■ **The problem**
Print every line of the listing below, starting with the line that holds "## CaYbMg4Bi4 in C2/m" and going on through the line that holds "As2BaBe2 (space group", both included, and print nothing else.

++++++++++

DFT results

| crystal | symmetry | method | result | measured |
|---|---|---|---|---|
| LuCo3 | R-3m | PBE+D3 | Lu spin moment 0.15 μ_B; Co spin moment 1.50 μ_B | - |
| hcp lutetium | - | r2SCAN0 | Lu spin moment 0.38 μ_B | - |
| C15 Fe2Lu | Fd-3m, no. 227 | HSE06+D3 | Lu spin moment 0.55 μ_B; Fe spin moment 2.93 μ_B | ordered moment 1.69 μB (polycrystal, for Fe, 4.2 K, 57Fe spin-echo NMR) |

Computed values

LAK predicts that BaVN3 in Cmcm (remark: doubtful: it includes the strain energy of another functional's geometry) has a formation enthalpy of -1.0 eV atom⁻¹.
r2SCAN meta-GGA predicts that ordered NiGa0.5Al0.5 in P6_3/mmc has a density of states within about 0.2 eV of the Fermi energy of 0.427 states/eV per atom.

Calculated properties

Q: What does CCSD(T)-corrected RPA+rSE//r2SCAN+rVV10 give for AlMe3 adsorbed on α-cristobalite SiO2(101) with 4.9 F per nm² (coverage 0.61 per nm², intact) (remark: not checked against measurements; counts from the monomer, though the vapour can be largely dimers)?
A: The adsorption energy (negative if bound) is -0.43 eV.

DFT results

## Lu4Al3GaO12 (space group R3)
MACE-MPA-0 (machine-learned potential) results
ΔE_f: -3.24 eV per atom

## InGa2AlO6 (space group R3)
TPSS results
remark: doubtful: it includes the strain energy of another functional's geometry
ΔE_f: -2.10 eV per atom

## InGa3PSb3 (space group Pm)
SCAN results
remark: doubtful: it includes the strain energy of another functional's geometry
ΔE_f: -0.15 eV per atom

## HfTiO4 (space group P21)
PBE results
ΔE_f: -3.26 eV per atom
measured: HfTiO4 (orthorhombic alpha-PbO2 type, disordered, Pbcn): formation enthalpy -2034 kJ/mol (powder, 298 K, oxide-melt solution calorimetry with tabulated oxide enthalpies)

## θ-Al2O3 (space group C2/m)
MS2 results
remark: doubtful: it includes the strain energy of another functional's geometry
ΔE_f: -3.23 eV per atom
measured: Al2O3 (α, R-3c): formation enthalpy -1675.7 kJ/mol, or -3.4735 eV/atom

## TaSnSe4 (space group P2/m)
optB86b-vdW results
remark: doubtful: it includes the strain energy of another functional's geometry
ΔE_f: -0.54 eV per atom

## Pt3PdSi4 (space group Pmc21)
LDA results
remark: doubtful: it includes the strain energy of another functional's geometry
ΔE_f: -0.69 eV per atom

## Lu2VAsO8 (space group I-4m2)
r2SCAN results
ΔE_f: -2.92 eV per atom

## TaSiC2 (space group P6_3mc)
PBE results
ΔE_f: 0.08 eV per atom

## Ga2NAs (space group R3m)
PBE+D3 results
remark: doubtful: it includes the strain energy of another functional's geometry
ΔE_f: -0.10 eV per atom

## CdAl2Se4 (space group Fd-3m)
PBE+D3(BJ) results
remark: doubtful: it includes the strain energy of another functional's geometry
ΔE_f: -0.76 eV per atom

## MnIrBr6 (space group C2/c)
LDA results
remark: doubtful: it includes the strain energy of another functional's geometry
ΔE_f: -0.72 eV per atom

## Y2O3 (space group R-3c)
MACE-MPA-0+D3(BJ) (machine-learned potential) results
ΔE_f: -3.75 eV per atom
measured: Y2O3 (C-type (bcc), Ia-3): formation enthalpy -1906 kJ/mol (298.15 K)

## cubic SrF2 (space group Fm-3m)
PET-MAD-S 1.6+D3(BJ) (machine-learned potential) results
ΔE_f: -4.32 eV per atom
measured: formation enthalpy -1215 kJ/mol, or -4.198 eV/atom (298 K)

## Pd4Ag5Sn3 (space group P3m1)
PBEsol results
ΔE_f: -0.24 eV per atom

## PtSn4 (space group Ccce)
LDA results
ΔE_f: -0.33 eV per atom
Simulation summary

- MnInP (P4/nmm, tetragonal): PBEsol+DMFT maximum long-time d-shell magnetic moment in the paramagnetic phase 0.667 Bohr magnetons, largest equal-time local magnetic moment of any d shell 1.977 Bohr magnetons, mass enhancement m*/m 1.689
- Ir6CoFe2 (P-31m, trigonal), +4.5% (0001) biaxial strain: PBEsol+DMFT maximum long-time d-shell magnetic moment in the paramagnetic phase 2.276 Bohr magnetons, largest equal-time local magnetic moment of any d shell 2.625 Bohr magnetons
- VZrS3Te (P3m1, trigonal): PBEsol+DMFT maximum long-time d-shell magnetic moment in the paramagnetic phase 1.331 Bohr magnetons, largest equal-time local magnetic moment of any d shell 2.077 Bohr magnetons, mass enhancement m*/m 2.345
- VS (P-6m2, hexagonal): PBEsol+DMFT maximum long-time d-shell magnetic moment in the paramagnetic phase 0.301 Bohr magnetons, largest equal-time local magnetic moment of any d shell 1.903 Bohr magnetons, mass enhancement m*/m 1.346
- NiCdLa4O4 (Cmmm, orthorhombic): PBEsol+DMFT maximum long-time d-shell magnetic moment in the paramagnetic phase 0.964 Bohr magnetons, largest equal-time local magnetic moment of any d shell 1.071 Bohr magnetons
- VTl3SeS3 (R3m, rhombohedral): PBEsol+DMFT maximum long-time d-shell magnetic moment in the paramagnetic phase 0.038 Bohr magnetons, largest equal-time local magnetic moment of any d shell 1.736 Bohr magnetons
- Co5Si (Amm2, orthorhombic): PBEsol+DMFT maximum long-time d-shell magnetic moment in the paramagnetic phase 0.574 Bohr magnetons, largest equal-time local magnetic moment of any d shell 1.530 Bohr magnetons, mass enhancement m*/m 1.922
- Co3ScB2 (P6/mmm, hexagonal): PBEsol+DMFT maximum long-time d-shell magnetic moment in the paramagnetic phase 0.118 Bohr magnetons, largest equal-time local magnetic moment of any d shell 1.409 Bohr magnetons, mass enhancement m*/m 1.297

{"formula": "Pt2BaGeSb", "sg": "P21/m", "xc": "DFT (r2SCAN)", "absorption of a small sphere in water (400 to 700 nm) [μm²/μm³]": 26, "absorption of a small sphere in water (700 to 1350 nm) [μm²/μm³]": 6.3}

Calculated properties

## monoclinic Cd4Se2STe [Pm]
HSE results
remark: doubtful: it includes the strain energy of another functional's geometry
excess enthalpy over a mechanical mixture of Pmm2 Cd4Se3Te and Pmm2 Cd4S3Te: 3.182 meV/atom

First-principles data

## thortveitite-type Ca₂As₂O₇
DFT-PBEsol results
average Ca-site bond length (6 nearest neighbors): 2.334 Å

## CaYbMg4Bi4 in C2/m
DFT-PBEsol results
average Ca-site bond length (6 nearest neighbors): 3.258 Å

DFT results

the gas-phase dissociative ionization e⁻ + WO2Me2 → W(O)Me2⁺ + O + 2 e⁻ was studied in PBE0-D3(BJ)//ωB97X-D3(BJ) (remark: not checked against measurements), where its thermochemical threshold E_th(0 K) equals 14.84 eV.
Within B2GP-PLYP-D3(BJ)//ωB97X-D3(BJ), SnF3⁻ formation by electron attachment to gas-phase SnF3I with loss of a neutral iodine atom (remark: not checked against measurements) is found to have a thermochemical threshold E_th(0 K) of -1.67 eV.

DFT results

TiSi2-type Ge2Ti / hybrid DFT (HSE06) / formation energy from the elements -0.4 eV atom⁻¹
As2BaBe2 (space group I4/mmm) / MACE-MPA-0 (machine-learned potential) / formation energy from the elements -0.6 eV atom⁻¹
As6In7N (space group R3) / DFT (r2SCAN) / formation energy from the elements -0.3 eV atom⁻¹
Ga2InNb3Ru6 (space group Immm) / optB88-vdW (remark: doubtful: it includes the strain energy of another functional's geometry) / formation energy from the elements -0.4 eV atom⁻¹
Co7Cu (space group Fm-3m) / DFT (PBEsol) / formation energy from the elements 0.1 eV atom⁻¹
CdGa6Hf3Zn2 (space group C2/m) / hybrid DFT (HSE06) / formation energy from the elements -0.4 eV atom⁻¹
HgCd3S2Te2 (space group P3m1) / SCAN (remark: doubtful: it includes the strain energy of another functional's geometry) / formation energy from the elements -0.5 eV atom⁻¹
Ag2BaMgO8V2 (space group P-3) / SCAN+rVV10 / formation energy from the elements -2.4 eV atom⁻¹
Ag2Cu3Pt (space group P-6m2) / rSCAN (remark: doubtful: it includes the strain energy of another functional's geometry) / formation energy from the elements 0.0 eV atom⁻¹
AuNiO2 (space group R-3m) / WC / formation energy from the elements -0.6 eV atom⁻¹
F6SbTl (space group R-3) / MS-B86bl / formation energy from the elements -2.1 eV atom⁻¹
GaSe2Y (space group R-3m) / DFT (r2SCAN) / formation energy from the elements -1.4 eV atom⁻¹
C4HfZr3 (space group Pm-3m) / OFR2 / formation energy from the elements -1.1 eV atom⁻¹
AuInNi2 (space group P4/mmm) / DFT (PBEsol) / formation energy from the elements -0.1 eV atom⁻¹
Hg2MnS2Se2Zn (space group P1) / DFT (r2SCAN) / formation energy from the elements -0.6 eV atom⁻¹
PdS3Sn (space group C2/m) / r2SCAN+rVV10 / formation energy from the elements -0.5 eV atom⁻¹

++++++++++

■ **Solution for this problem**
## CaYbMg4Bi4 in C2/m
DFT-PBEsol results
average Ca-site bond length (6 nearest neighbors): 3.258 Å

DFT results

the gas-phase dissociative ionization e⁻ + WO2Me2 → W(O)Me2⁺ + O + 2 e⁻ was studied in PBE0-D3(BJ)//ωB97X-D3(BJ) (remark: not checked against measurements), where its thermochemical threshold E_th(0 K) equals 14.84 eV.
Within B2GP-PLYP-D3(BJ)//ωB97X-D3(BJ), SnF3⁻ formation by electron attachment to gas-phase SnF3I with loss of a neutral iodine atom (remark: not checked against measurements) is found to have a thermochemical threshold E_th(0 K) of -1.67 eV.

DFT results

TiSi2-type Ge2Ti / hybrid DFT (HSE06) / formation energy from the elements -0.4 eV atom⁻¹
As2BaBe2 (space group I4/mmm) / MACE-MPA-0 (machine-learned potential) / formation energy from the elements -0.6 eV atom⁻¹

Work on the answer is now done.